Martin’s Jaguar era started in 1982 driving the Tom Walkinshaw Racing XJS in the European Touring Car Championship with a winning debut at Donington Park. He was chosen as lead driver when Jaguar returned to the World Sportscar Championship at Mosport, Canada in 1985. In 1988, Martin left Formula One for Jaguar in the American IMSA Series and the World Sportscar Championships. Starting in January with a win in the famous Daytona 24 hours, the World Championship was also his by October in Fuji, Japan.

Two seasons with the Brabham Grand Prix team in 1989 and 1991 had some point scoring successes, divided by a further season with Jaguar, the highlight of which was winning the Le Mans 24 hours in 1990. Martin also made history by finishing 1st and 2nd in the same race at Monza in 1991, driving both of the stunning Jaguar XJR 14s during the race.

1992 was Martin’s most successful Formula One season alongside Michael Schumacher in the Benetton Ford team, scoring points in 11 of the final 12 races, including five podiums and finishing 6th in the World Championship.

Early 1994 saw Brundle claim the number 8 McLaren seat vacated by Senna. Second and third in Monaco and Australia respectively were the highlights, but poor reliability were the very public low points, although again finishing seventh in the World Championship. A series of strong performances on his second stint at Ligier in 1995 was highlighted by a podium finish at the demanding Spa Francorchamps circuit in Belgium, behind Schumacher and Hill.

Martin drove for the Jordan Peugeot team in 1996. After a spectacular crash in Melbourne, the season progressively improved with competitive top six finishes in five Grands Prix.
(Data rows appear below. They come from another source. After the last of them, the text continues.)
Relaxed structures: HfRh6Sb

In HfRh6Sb, one Rh atom in 24 (site 2 of 2) was replaced by Cu or Ag. All runs used one cell of 32 atoms, in which the atoms and the lattice relaxed.

HfRh6Sb (P4/mmm), relaxed in r2SCAN:
{"group": "P4/mmm", "cell": {"a": 5.543, "c": 3.923}, "sites": [["Hf", "1a", 0, 0, 0], ["Rh", "2f", 0, 0.5, 0], ["Rh", "4k", 0.2494, 0.2494, 0.5], ["Sb", "1c", 0.5, 0.5, 0]]}

HfRh6Sb (P4/mmm), relaxed in PBEsol:
{"group": "P4/mmm", "cell": {"a": 5.515, "c": 3.902}, "sites": [["Hf", "1a", 0, 0, 0], ["Rh", "2f", 0, 0.5, 0], ["Rh", "4k", 0.2492, 0.2492, 0.5], ["Sb", "1c", 0.5, 0.5, 0]]}

Cu substituting for Rh (site 2 of 2) in HfRh6Sb (P4/mmm), 1 in 24, relaxed in r2SCAN:
{"group": "Fmm2", "cell": {"a": 7.88, "b": 15.496, "c": 15.754}, "sites": [["Cu", "4a", 0, 0, 0.1281], ["Hf", "8b", 0.25, 0.25, 0.5], ["Hf", "8d", 0.2467, 0, 0.7514], ["Rh", "4a", 0, 0, 0.3735], ["Rh", "4a", 0, 0, 0.6266], ["Rh", "4a", 0, 0, 0.8734], ["Rh", "8c", 0, 0.123, 0.0002], ["Rh", "8c", 0, 0.1244, 0.2492], ["Rh", "8c", 0, 0.1249, 0.5], ["Rh", "8c", 0, 0.1263, 0.7501], ["Rh", "8c", 0, 0.2494, 0.1231], ["Rh", "8c", 0, 0.2495, 0.3765], ["Rh", "16e", 0.2476, 0.1241, 0.1248], ["Rh", "16e", 0.2495, 0.1254, 0.8749], ["Sb", "8b", 0.25, 0.25, 0.2499], ["Sb", "8d", 0.2476, 0, 0.4995]]}

Cu substituting for Rh (site 2 of 2) in HfRh6Sb (P4/mmm), 1 in 24, relaxed in PBEsol:
{"group": "Fmm2", "cell": {"a": 7.833, "b": 15.432, "c": 15.667}, "sites": [["Cu", "4a", 0, 0, 0.3719], ["Hf", "8b", 0.25, 0.25, 0.0001], ["Hf", "8d", 0.2471, 0, 0.7488], ["Rh", "4a", 0, 0, 0.1264], ["Rh", "4a", 0, 0, 0.6265], ["Rh", "4a", 0, 0, 0.8735], ["Rh", "8c", 0, 0.1233, 0.4998], ["Rh", "8c", 0, 0.1245, 0.2507], ["Rh", "8c", 0, 0.125, 0], ["Rh", "8c", 0, 0.1259, 0.7499], ["Rh", "8c", 0, 0.2495, 0.3768], ["Rh", "8c", 0, 0.2495, 0.1237], ["Rh", "16e", 0.2476, 0.1241, 0.3752], ["Rh", "16e", 0.2496, 0.1253, 0.6251], ["Sb", "8b", 0.25, 0.25, 0.2502], ["Sb", "8d", 0.2478, 0, 0.0005]]}

Ag substituting for Rh (site 2 of 2) in HfRh6Sb (P4/mmm), 1 in 24, relaxed in r2SCAN:
{"group": "Fmm2", "cell": {"a": 7.906, "b": 15.544, "c": 15.809}, "sites": [["Ag", "4a", 0, 0, 0.3721], ["Hf", "8b", 0.25, 0.25, 0], ["Hf", "8d", 0.2419, 0, 0.747], ["Rh", "4a", 0, 0, 0.1281], ["Rh", "4a", 0, 0, 0.6253], ["Rh", "4a", 0, 0, 0.8733], ["Rh", "8c", 0, 0.125, 0.5008], ["Rh", "8c", 0, 0.1253, 0.9999], ["Rh", "8c", 0, 0.1265, 0.7494], ["Rh", "8c", 0, 0.127, 0.249], ["Rh", "8c", 0, 0.2489, 0.3773], ["Rh", "8c", 0, 0.2494, 0.1232], ["Rh", "16e", 0.2487, 0.1261, 0.8749], ["Rh", "16e", 0.2495, 0.126, 0.6251], ["Sb", "8b", 0.25, 0.25, 0.2505], ["Sb", "8d", 0.2429, 0, 0.0033]]}

Ag substituting for Rh (site 2 of 2) in HfRh6Sb (P4/mmm), 1 in 24, relaxed in PBEsol:
{"group": "Fmm2", "cell": {"a": 7.858, "b": 15.477, "c": 15.715}, "sites": [["Ag", "4a", 0, 0, 0.1277], ["Hf", "8b", 0.25, 0.25, 0.4999], ["Hf", "8d", 0.2427, 0, 0.7527], ["Rh", "4a", 0, 0, 0.3722], ["Rh", "4a", 0, 0, 0.6266], ["Rh", "4a", 0, 0, 0.8746], ["Rh", "8c", 0, 0.125, 0.9992], ["Rh", "8c", 0, 0.1255, 0.5001], ["Rh", "8c", 0, 0.1261, 0.7505], ["Rh", "8c", 0, 0.1268, 0.251], ["Rh", "8c", 0, 0.249, 0.1229], ["Rh", "8c", 0, 0.2495, 0.3766], ["Rh", "16e", 0.2487, 0.126, 0.625], ["Rh", "16e", 0.2495, 0.1259, 0.8749], ["Sb", "8b", 0.25, 0.25, 0.2495], ["Sb", "8d", 0.2433, 0, 0.4971]]}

In 1997 Martin moved alongside the legendary Murray Walker for the F1 ITV television production in the UK, with their commentary also beamed worldwide to tens of millions of viewers in English speaking nations.

Martin’s own UK series of ‘Great Escapes’ programmes was an instant hit with 9 million viewers, again on ITV.

Le Mansassaults in 1998 and 1999 for Toyota led to a stunning 3 min 29 sec pole position and easily leading the race. However technical problems sidelined the car on both occasions.

In 2001 Martin led the Bentley team back to Le Mans after 71 years; leading the early stages of the race until mechanical problems retired the car.

From 1996 to 2004, Martin was a board member and then Chairman of the Board at the British Racing Drivers’ Club, the owners of Silverstone. He was instrumental in the significant improvements to the venue and road systems, and the retention of the British Grand Prix through that period.

From 1998 to 2008, Martin managed the commercial affairs of his former track rival and close friend, David Coulthard.

For the 1998, 1999, 2005 and 2006 seasons Martin won four highly coveted Royal Television Society Awards for his widely regarded commentary on Formula One and was on stage at the 2008 BAFTA’s with his co-presenters receiving the award for Best Sports Programme. His technical insight features from the wheel of an F1 car have also two further RTS Awards.

In 2004, Martin published his first book “Working the Wheel” – an account of driving the great race-tracks of the world.

In 2007 he was awarded an Honorary Doctorate of Civil Law from the University of East Anglia in recognition of his achievements in the world of motor sport.

After twelve successful seasons of commentary for ITV, including his very popular live ‘gridwalks’, Martin moved to the BBC in 2009 to continue his commentary role in Formula One racing.

At the commencement of the new season in 2012, Martin moved to Sky to present live commentary’s in Formula One racing.

Significant awards:

  • British Racing Drivers’ Club Gold (1988) and Silver Stars (1983). Gold Medal (2003).
  • Segrave Trophy (1988) for “Courage, Imagination, Initiative” by land, air or water.
  • Royal Television Society Sports Pundit Awards 1998, 1999, 2005, 2006.
  • Autocar Motorsport Award 2003.
  • Guild of Motoring Writers. Driver of the Year 1988.
  • BAFTA for Best Sports Programme 2006 and 2008.